Mon, Jul 10, 2023
Episode 3: Allana Clarke
Allana Clarke is a Trinidadian-American artist whose practice is built upon a foundation of uncertainty, curiosity, a will to heal, and an insistence upon freedom. Fluidly moving through video, performance, sculpture, and text, her research-based practice incorporates sociopolitical and art historical texts, to contend with ideas of Blackness, the binding nature of bodily signification, and the possibility to create non-totalising identifying structures. Clarke’s latest body of work expresses struggle and ritualistic transformation through sculptures made from hair bonding glue, a liquid latex commonly used to adhere hair extensions onto a person’s scalp.
Clarke refers to her first interactions with hair bonding glue as a child as 'rituals indoctrinating me into a world that is anti-Black.' Clarke begins her sculptural process by pouring the hair bonding glue onto flat panels.

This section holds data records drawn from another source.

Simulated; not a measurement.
{"formula": "K3InC12O12F18", "space_group": "P-3", "property": "orbital make-up of the electronic states", "method": {"name": "r²SCAN, with Löwdin's projections of the states", "program": "our DFT code", "known_error": "In our tests on 61 crystals, our DFT code and VASP agreed within 0.05 eV on a centre and 1 point on a share nine times in ten, but another choice of orbitals often changes a share by 10 to 60% of itself, and typically moves a centre by 0.1 eV, or by 0.3 for an early metal's d and 0.7 for a metal's p."}, "notes": ["Our DFT code projects the states on free atoms' orbitals, made orthogonal by Löwdin's method, and our own script averages over energy, so counts and shares are approximate.", "A shell's centre is the mean energy of the middle 80% of its filled states, over all its element's atoms, and its marks are the means around their 10% and 90% points. Its count includes its share of the bonds, so a formally empty shell has one too.", "What a shell has below the lowest energy that is counted, as in the 2s bands of N, O and F, is left out, so its count can be short.", "Energies are from the valence-band top, and states are counted down to −12 eV, or −17 for K 3p and In 5s. A shell may have gaps between its marks, so its centre is a mean and needn't be a level. Weight in a distant band can pull a mark far out, and the centre too.", "The shares of the highest filled and the lowest empty state are means over any states that are degenerate with them. Those within 0.3 eV can differ, since a flatter band nearby can outweigh that state.", "The rest of the states lies in shells that aren't named, such as most elements' outer s, or in no orbital, as between the atoms. Most metals' empty p shells aren't projected on, so their neighbours' counts and shares take in part of that weight.", "These states are calculated without spin–orbit coupling, which would split In 5p.", "The remaining notes are on the crystal's structure and ground state.", "The gap in r²SCAN is typically 20 to 30% too narrow, by our tests."], "structure": {"cell": {"a": 10.027, "c": 7.474}, "sites": [["K", "1a", 0, 0, 0], ["K", "2d", "1/3", "2/3", 0.4319], ["In", "1b", 0, 0, 0.5], ["C", "6g", 0.0506, 0.4019, 0.8092], ["C", "6g", 0.0719, 0.3136, 0.6511], ["O", "6g", 0.0357, 0.1768, 0.6925], ["O", "6g", 0.1153, 0.3805, 0.5078], ["F", "6g", 0.0781, 0.3599, 0.9687], ["F", "6g", 0.0964, 0.6268, 0.1887], ["F", "6g", 0.1421, 0.5544, 0.7929]], "relaxed_in": "r²SCAN", "starting_structure": "a calculated one from the Materials Cloud three-dimensional crystals database, as copied in the data set Massive Atomic Diversity"}, "values": {"filled_shells": {"K 3p": {"electrons_per_atom": 6.0, "centre_eV": -11.02, "lower_mark_eV": -11.1, "upper_mark_eV": -10.9}, "In 5s": {"electrons_per_atom": 0.6, "centre_eV": -5.43, "lower_mark_eV": -9.2, "upper_mark_eV": -2.1}, "In 5p": {"electrons_per_atom": 0.8, "centre_eV": -4.54, "lower_mark_eV": -8.1, "upper_mark_eV": -1.1}, "C 2p": {"electrons_per_atom": 1.5, "centre_eV": -6.58, "lower_mark_eV": -9.5, "upper_mark_eV": -2.8}, "O 2p": {"electrons_per_atom": 4.7, "centre_eV": -2.55, "lower_mark_eV": -6.2, "upper_mark_eV": -0.1}, "F 2p": {"electrons_per_atom": 5.1, "centre_eV": -5.18, "lower_mark_eV": -8.7, "upper_mark_eV": -3.5}}, "shares_within_0.3_eV_of_the_valence_band_top_percent": {"O 2p": 83, "F 2p": 6, "C 2p": 6, "the rest": 5}, "shares_within_0.3_eV_of_the_conduction_band_bottom_percent": {"C 2p": 49, "O 2p": 34, "F 2p": 6, "In 5s": 3, "In 5p": 2, "the rest": 7}, "shares_of_the_highest_filled_state_percent": {"O 2p": 79, "C 2p": 8, "F 2p": 8, "the rest": 6}, "shares_of_the_lowest_empty_state_percent": {"C 2p": 51, "O 2p": 33, "F 2p": 6, "In 5p": 4, "the rest": 6}}, "ground_state": {"method": "r²SCAN", "program": "our DFT code", "energy_above_hull_meV_per_atom": 160, "magnetic_order": "none"}, "notes_on_the_results": {"notes": ["The highest energy at which K 3p holds most of the states is −10.94 eV, and the next band begins 1.15 eV above that."]}, "run_times": {"this_property": ["Our DFT code, r²SCAN single point with density of states (46 atoms, 36 k-points, 392-point k-mesh for the density of states): 79 s on 16 vCPUs (AMD EPYC)."]}}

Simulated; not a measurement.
{"formula": "ErPS4", "space_group": "I4_1/acd", "property": "orbital make-up of the electronic states", "method": {"name": "r²SCAN, with Löwdin's projections of the states", "program": "our DFT code", "known_error": "In our tests on 61 crystals, our DFT code and VASP agreed within 0.05 eV on a centre and 1 point on a share nine times in ten, but another choice of orbitals often changes a share by 10 to 60% of itself, and typically moves a centre by 0.1 eV, or by 0.3 for an early metal's d and 0.7 for a metal's p."}, "notes": ["Our DFT code projects the states on free atoms' orbitals, made orthogonal by Löwdin's method, and our own script averages over energy, so counts and shares are approximate.", "A shell's centre is the mean energy of the middle 80% of its filled states, over all its element's atoms, and its marks are the means around their 10% and 90% points. Its count includes its share of the bonds, so a formally empty shell has one too.", "Energies are from the valence-band top, and states are counted down to −17 eV. A shell may have gaps between its marks, so its centre is a mean and needn't be a level. Weight in a distant band can pull a mark far out, and the centre too.", "The shares of the highest filled and the lowest empty state are means over any states that are degenerate with them. Those within 0.3 eV can differ, since a flatter band nearby can outweigh that state.", "The rest of the states lies in shells that aren't named, such as most elements' outer s, or in no orbital, as between the atoms. Most metals' empty p shells aren't projected on, so their neighbours' counts and shares take in part of that weight.", "The d shell of Er is wide enough to take in part of the neighbours' states, so its weight in the filled states can be too high.", "The remaining notes are on the crystal's structure and ground state.", "A real form can lie above another if it is made at high pressure or temperature. DFT can also misrank two forms, as r²SCAN puts rutile above anatase, and hcp Co above bcc.", "Er is calculated as trivalent, with its 4f electrons held in the core, so their moment and levels are left out. Its PAW file is pslibrary's, regenerated with an added f projector that was set by agreement with VASP.", "The gap in r²SCAN is usually too narrow, but the 4f levels that are left out, above all Pr's and Tb's, can really lie inside a wide gap, and make the real one narrower still."], "values": {"filled_shells": {"Er 5d": {"electrons_per_atom": 1.7, "centre_eV": null, "lower_mark_eV": null, "upper_mark_eV": -0.8}, "P 3p": {"electrons_per_atom": 2.8, "centre_eV": null, "lower_mark_eV": null, "upper_mark_eV": -3.9}, "S 3p": {"electrons_per_atom": 4.6, "centre_eV": -2.37, "lower_mark_eV": -5.7, "upper_mark_eV": -0.5}}, "shares_within_0.3_eV_of_the_valence_band_top_percent": {"S 3p": 94, "Er 5d": 3, "P 3p": 1, "the rest": 2}, "shares_within_0.3_eV_of_the_conduction_band_bottom_percent": {"Er 5d": 46, "S 3p": 23, "P 3p": 3, "the rest": 29}, "shares_of_the_highest_filled_state_percent": {"S 3p": 96, "Er 5d": 2, "the rest": 1}, "shares_of_the_lowest_empty_state_percent": {"Er 5d": 47, "S 3p": 21, "P 3p": 3, "the rest": 29}}, "structure": {"origin_choice": 2, "cell": {"a": 10.669, "c": 18.958}, "sites": [["Er", "8a", 0, 0.25, 0.375], ["Er", "8b", 0, 0.25, 0.125], ["P", "16e", 0.0374, 0, 0.25], ["S", "32g", 0.066, 0.995, 0.66], ["S", "32g", 0.0867, 0.1137, 0.0038]], "relaxed_in": "r²SCAN", "starting_structure": "a measured one from the Crystallography Open Database"}, "ground_state": {"method": "r²SCAN", "program": "our DFT code", "energy_above_hull_meV_per_atom": 11, "magnetic_order_without_4f_moments": "none"}, "notes_on_the_results": {"notes": ["Part of Er 5d lies far down, among the s bands, which pull its lower mark down to −12.1 eV, and can pull its centre too, which comes out at −3.44 eV, so neither is given as a value.", "Part of P 3p lies far down, among the s bands, which pull its lower mark down to −12.9 eV, and can pull its centre too, which comes out at −7.67 eV, so neither is given as a value.", "The remaining notes are on the crystal's structure and ground state.", "The crystal lies 11 meV per atom above another structure of this formula, one built by analogy with a form of LuPS₄, in space group P2_1/c."]}, "run_times": {"this_property": ["Our DFT code, r²SCAN single point with density of states (48 atoms, 3×3×3 k-mesh, 6×6×6 k-mesh for the density of states): 80 s on 16 vCPUs (AMD EPYC)."]}}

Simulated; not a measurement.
{"material": "amorphous Al₇₆Zr₂₄ oxide", "nominal_atomic_percent": {"Al": 29.01, "O": 61.83, "Zr": 9.16}, "how_its_cells_were_made": "The learned potential PET-MAD-S 1.6 cooled 6 melts of about 99 atoms (starting temperature 3700 to 4200 K) at 81 to 93 K/ps, with its pressure corrected to DFT's, to 45% of their starting temperature, and then to 300 K in a few ps. VASP, in r²SCAN+rVV10 without spin, then relaxed each glass's atoms and volume at 0 K. Springs kept the hot anions from pairing. So fast a quench leaves more disorder than a real glass has, and the composition may really crystallise or unmix.", "cell": "Number 3 of 6. One cell's values scatter about the glass's.", "atoms_in_the_cell": {"Al": 28, "O": 60, "Zr": 9}, "structure": {"method": "A learned potential's quench, last relaxed in r²SCAN+rVV10 by our DFT code.", "cubic_cell_side_angstrom": 10.414, "positions_angstrom": {"Al": [[4.11, 2.77, 7.99], [8.61, 1.7, 0.11], [2.57, 1.31, 5.35], [1.95, 8.3, 0.97], [4.35, 10.19, 7.05], [1.1, 5.36, 1.79], [1.98, 8.31, 8.18], [7.08, 8.78, 1.29], [5.67, 7.13, 7.33], [6.65, 3.72, 9.19], [8.13, 1.11, 3.16], [2.64, 0.65, 1.97], [3.77, 5.26, 3.09], [6.25, 4.47, 1.58], [2.87, 0.68, 9.24], [4.56, 9.37, 1.03], [8.95, 4.07, 1.22], [10.13, 1.37, 5.18], [2.16, 8.05, 3.56], [1.15, 2.52, 10.04], [2.94, 6.46, 5.87], [7.68, 7.23, 9.28], [5.46, 4.56, 5.7], [0.65, 9.02, 6.01], [10.38, 9.83, 9.27], [1.38, 2.94, 3.0], [7.59, 8.86, 6.52], [8.33, 5.5, 7.05]], "O": [[8.99, 6.66, 3.74], [7.2, 4.61, 5.43], [4.65, 6.04, 6.37], [9.07, 6.26, 8.56], [3.62, 8.78, 4.28], [1.55, 2.02, 1.43], [0.84, 2.71, 4.72], [7.34, 4.46, 0.18], [8.84, 0.11, 9.85], [9.71, 4.91, 6.1], [2.03, 5.1, 6.36], [9.83, 2.92, 0.04], [7.92, 7.54, 0.52], [3.03, 6.46, 4.12], [1.51, 7.04, 2.13], [2.87, 2.45, 9.35], [5.85, 6.74, 9.04], [4.44, 0.32, 2.41], [10.31, 4.08, 2.63], [7.68, 4.59, 2.56], [7.19, 2.03, 9.45], [6.48, 1.09, 3.97], [1.03, 0.81, 9.42], [7.24, 0.49, 6.84], [4.79, 5.52, 1.6], [0.91, 8.4, 10.0], [2.52, 6.69, 8.71], [5.41, 3.09, 6.68], [9.24, 9.0, 5.9], [3.25, 0.01, 0.37], [5.61, 8.46, 2.24], [7.98, 9.77, 2.39], [6.03, 9.68, 0.09], [2.16, 5.22, 0.28], [7.69, 4.03, 7.82], [2.14, 7.92, 6.44], [4.91, 4.12, 9.08], [4.19, 0.56, 5.49], [7.06, 8.75, 4.79], [4.78, 1.01, 8.31], [7.75, 8.78, 8.36], [10.07, 5.5, 0.66], [0.41, 9.05, 7.78], [5.48, 8.86, 7.02], [3.03, 9.71, 8.13], [0.81, 3.97, 8.69], [1.97, 9.46, 2.3], [5.41, 2.94, 1.75], [2.78, 1.76, 3.58], [3.63, 7.87, 0.49], [9.59, 0.36, 3.87], [0.64, 8.34, 4.37], [2.33, 4.38, 2.7], [4.72, 4.18, 4.14], [7.31, 6.92, 6.75], [8.54, 2.49, 4.53], [8.25, 2.12, 1.74], [1.16, 0.31, 5.68], [2.73, 2.44, 6.74], [9.63, 2.07, 6.78]], "Zr": [[6.81, 0.12, 8.83], [0.56, 5.82, 9.35], [5.35, 9.5, 4.0], [3.96, 5.95, 10.05], [7.64, 2.46, 6.36], [8.88, 4.78, 4.14], [0.91, 3.61, 6.69], [9.03, 8.66, 3.9], [4.92, 2.15, 3.37]]}}, "density": {"method": "The volume that VASP's r²SCAN+rVV10 gave after the learned potential's quench.", "known_error": "It was 4% from the measured density (root mean square) in 45 oxide glasses and dense films.", "g_per_cm3": 3.73}, "thermal_conductivity": {"method": "Calculated by the harmonic theory of Allen and Feldman, in r²SCAN+rVV10 without spin, by our plane-wave PAW DFT code. That relaxed the cell's atoms again at its volume, to 0.003 eV/Å, and found its force constants by perturbation theory, at 500 eV and Γ. They were interpolated to 4×4×4 wavevectors, with the long-ranged forces of the Born charges. A mode's diffusivity sums its couplings to the others by the heat flux, and we gave that sum's delta function a Gaussian's standard deviation of 1.5 meV, which is four spacings of the lower half of the modes. The modes have Bose–Einstein statistics, and the structure is frozen at every temperature. Anharmonicity, the long free paths of sound waves, any electrons' heat and a film's interfaces are left out.", "known_error": "It usually reads low, and it failed its check on films. For about 55 bulk oxide glasses at room temperature, it gave a median 0.8 of the measured value, and 0.65 to 1.1 for eight in ten. About a quarter of those were measured as diffusivities, which we multiplied by our own heat capacities. For 19 oxide and nitride films the median was 0.8 too, but that range was 0.5 to 1.6, and it predicted the changes between one laboratory's films no better than assuming none. In–Zn and In–Ga–Zn oxides read 0.45 to 0.75, and no oxide of Hf or Zr could be checked. Other temperatures are nearly unchecked, and the cold values can be much lower still, as Si₃N₄'s was at 100 K.", "at_300_k_w_per_m_k": 1.19, "along_x_y_and_z_at_300_k_w_per_m_k": [1.16, 1.19, 1.22], "by_temperature_w_per_m_k": {"100 K": 0.49, "150 K": 0.745, "200 K": 0.939, "250 K": 1.08, "300 K": 1.19, "400 K": 1.33, "500 K": 1.41, "600 K": 1.45}}, "dielectric_response": {"method": "Perturbation theory in r²SCAN+rVV10 by our DFT code, on a shifted 2×2×2 mesh, with the ions' part from the harmonic modes at Γ. One soft mode can dominate that part in a cell.", "known_error": "These weren't themselves checked against measurements. In 356 oxide cells both constants were a median 2% above those of a method in VASP, whose static constant erred by about 25% against measured oxides. That one was 1.6 to 1.8 times too high for five of nine films with much La or Zr, and only 0.4 to 0.6 of the four highest measured constants, those of Nb₂O₅, SrTa₂O₆, LaLuO₃ and a bismuth borate.", "electronic_dielectric_constant": 3.25, "static_dielectric_constant": 11.6, "mean_born_charges_e": {"Al": 2.85, "O": -2.03, "Zr": 4.68}}, "run_times": ["r²SCAN+rVV10 relaxation, perturbation theory with a field and Allen–Feldman sums in our DFT code (97 atoms): 356 s on 16 vCPUs (AMD EPYC)."]}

The bonding glue cures from the top, remaining supple underneath for days or weeks. During that time, Clarke manipulates the material by scraping, pulling, twisting, and pushing into it with her entire body. The performative process manifests in a sculptural relic of the artist literally grappling with her complicated relationship with her medium.
Clarke received her MFA in Interdisciplinary Practice from MICA’s Mount Royal School of Art in 2014, and has been an artist in residence at the Skowhegan School of Painting & Sculpture, Vermont Studio Center, Lighthouse Works, and Yaddo. She is currently a 2020 NXTHVN fellow and an assistant professor at Wayne State University in Detroit. Recent exhibitions include Realms of Refuge, Kavi Gupta, Chicago, IL; Wrecked Alphabet, Broodthaers Society of America, Harlem, NY; Indoor Outposts, FRAC des Pays de la Loire, Nantes, France and Spiral/Recoil, Delaware Center for Contemporary Art, Wilmington, DE.